▶ PAGE EXCERPT

UGH! not DELL again!!! hahahhaa
 

aloft

New Member
Which model Garmin did you have before? Their eTrex Legend or Vista are good units for outdoor/hiking/biking use, but the display is a bit small for flying (though they do have the coveted HSI display that my GPSMap 76 does not!) My unit's a good compromise in that it has a decent-sized display, easy-to-use controls (easier than the eTrex, IMHO), and isn't too big to use for outdoor purposes (like the 295/Streetpilot series). I know you're looking for alternatives to Garmin, but the truth is, Garmin is the gold standard for consumer-grade GPS receivers at the moment; they don't come any better.

eTrex Vista:


GPSMap 76/76S:


Garmin has a new unit coming out in January called the GPSMap 60C which looks interesting...appears more rugged than the 76 series, but a bigger/better display than the eTrex series (color too!)


 

ready2fly

Well-Known Member
So here's (another?) stupid question - could one of the handheld "sport" GPS' be used for aviation purposes??

I realize they wouldn't have the ICAO identifiers, but would they work at all for getting an idea of what your coordinates were and how far from a certain point (say... an airport?) you are?
 

Eagle

New Member
in theory the sport ones can not be used as they do not update fast enough.

But that may just be the hype to keep the av units so expensive.

What you pay for huge is the database. (jepp revisions) and the rubber stamp from the gummit saying it won't explode in an airplane (tso)
 

SUSPilot

Well-Known Member
Although you cannot use a handheld GPS (aviation or otherwise) for aviation. I have a non aviation GPS that I use as a backup, and have used for VFR navigation before we got are Garmin 430. They update information fast enough for VFR navigation, and while it does not have aviation databases, it does have just about any airport that you would want to fly to(listed by the airport name not the identifier). Most of the stuff that comes out for aviation costs more because it is for aviation, and extra testing and insurance costs have incurred in bringing it to market. This can be seen in most of the Garmin line of handhelds. They each have a non aviation version that is significantly cheaper, and the aviation version can be used as the non aviation version when the road basemap is loaded into it.

▶ INSTRUCTIONS TO FOLLOW
Using the forum thread about GPS units, answer these short questions.
(a) Which display does the poster aloft say the eTrex Legend or Vista have but the GPSMap 76 does not?
(b) In which month is the GPSMap 60C said to be coming out?
(c) According to Eagle, why in theory can the sport units not be used?

▶ SUPPLIED DATA
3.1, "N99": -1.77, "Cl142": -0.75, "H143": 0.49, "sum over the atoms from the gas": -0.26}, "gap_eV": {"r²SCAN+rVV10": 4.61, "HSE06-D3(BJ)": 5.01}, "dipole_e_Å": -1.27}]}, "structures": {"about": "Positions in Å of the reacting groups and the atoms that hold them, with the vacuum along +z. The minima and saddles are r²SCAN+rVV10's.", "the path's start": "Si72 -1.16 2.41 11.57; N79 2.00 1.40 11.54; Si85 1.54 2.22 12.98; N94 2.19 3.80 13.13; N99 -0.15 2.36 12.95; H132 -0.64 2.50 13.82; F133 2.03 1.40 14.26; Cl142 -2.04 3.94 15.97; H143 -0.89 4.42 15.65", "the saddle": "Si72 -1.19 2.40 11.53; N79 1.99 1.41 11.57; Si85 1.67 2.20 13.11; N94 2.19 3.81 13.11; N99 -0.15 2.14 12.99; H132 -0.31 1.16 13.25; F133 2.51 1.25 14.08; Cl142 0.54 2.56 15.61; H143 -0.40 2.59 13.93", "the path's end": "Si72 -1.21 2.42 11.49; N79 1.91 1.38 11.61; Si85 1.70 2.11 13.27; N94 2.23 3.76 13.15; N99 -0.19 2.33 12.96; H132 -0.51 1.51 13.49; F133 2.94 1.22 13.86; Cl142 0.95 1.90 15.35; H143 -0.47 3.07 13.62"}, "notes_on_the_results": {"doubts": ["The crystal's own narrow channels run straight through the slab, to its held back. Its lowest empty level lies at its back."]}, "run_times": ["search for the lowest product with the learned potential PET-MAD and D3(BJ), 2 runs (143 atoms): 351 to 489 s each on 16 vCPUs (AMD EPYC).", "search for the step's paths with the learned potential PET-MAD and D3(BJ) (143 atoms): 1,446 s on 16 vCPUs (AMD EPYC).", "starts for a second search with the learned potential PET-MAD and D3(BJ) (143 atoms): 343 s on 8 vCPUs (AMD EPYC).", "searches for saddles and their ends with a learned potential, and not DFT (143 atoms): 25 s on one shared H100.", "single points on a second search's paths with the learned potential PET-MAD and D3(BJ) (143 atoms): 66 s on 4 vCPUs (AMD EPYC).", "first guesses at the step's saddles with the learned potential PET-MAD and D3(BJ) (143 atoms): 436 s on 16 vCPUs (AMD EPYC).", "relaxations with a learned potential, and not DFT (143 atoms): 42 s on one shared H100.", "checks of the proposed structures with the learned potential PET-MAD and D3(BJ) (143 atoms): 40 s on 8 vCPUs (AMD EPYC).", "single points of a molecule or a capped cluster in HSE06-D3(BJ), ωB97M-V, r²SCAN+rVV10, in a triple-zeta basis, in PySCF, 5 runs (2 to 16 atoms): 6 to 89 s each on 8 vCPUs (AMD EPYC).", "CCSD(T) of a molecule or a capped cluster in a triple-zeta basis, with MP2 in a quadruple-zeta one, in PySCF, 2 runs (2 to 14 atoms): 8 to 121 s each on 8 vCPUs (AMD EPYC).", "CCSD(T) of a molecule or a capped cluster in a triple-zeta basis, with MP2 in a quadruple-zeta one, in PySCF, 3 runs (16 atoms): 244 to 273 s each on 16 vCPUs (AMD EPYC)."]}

▶ ANSWER SECTION
(a) The HSI display.
(b) January.
(c) They do not update fast enough.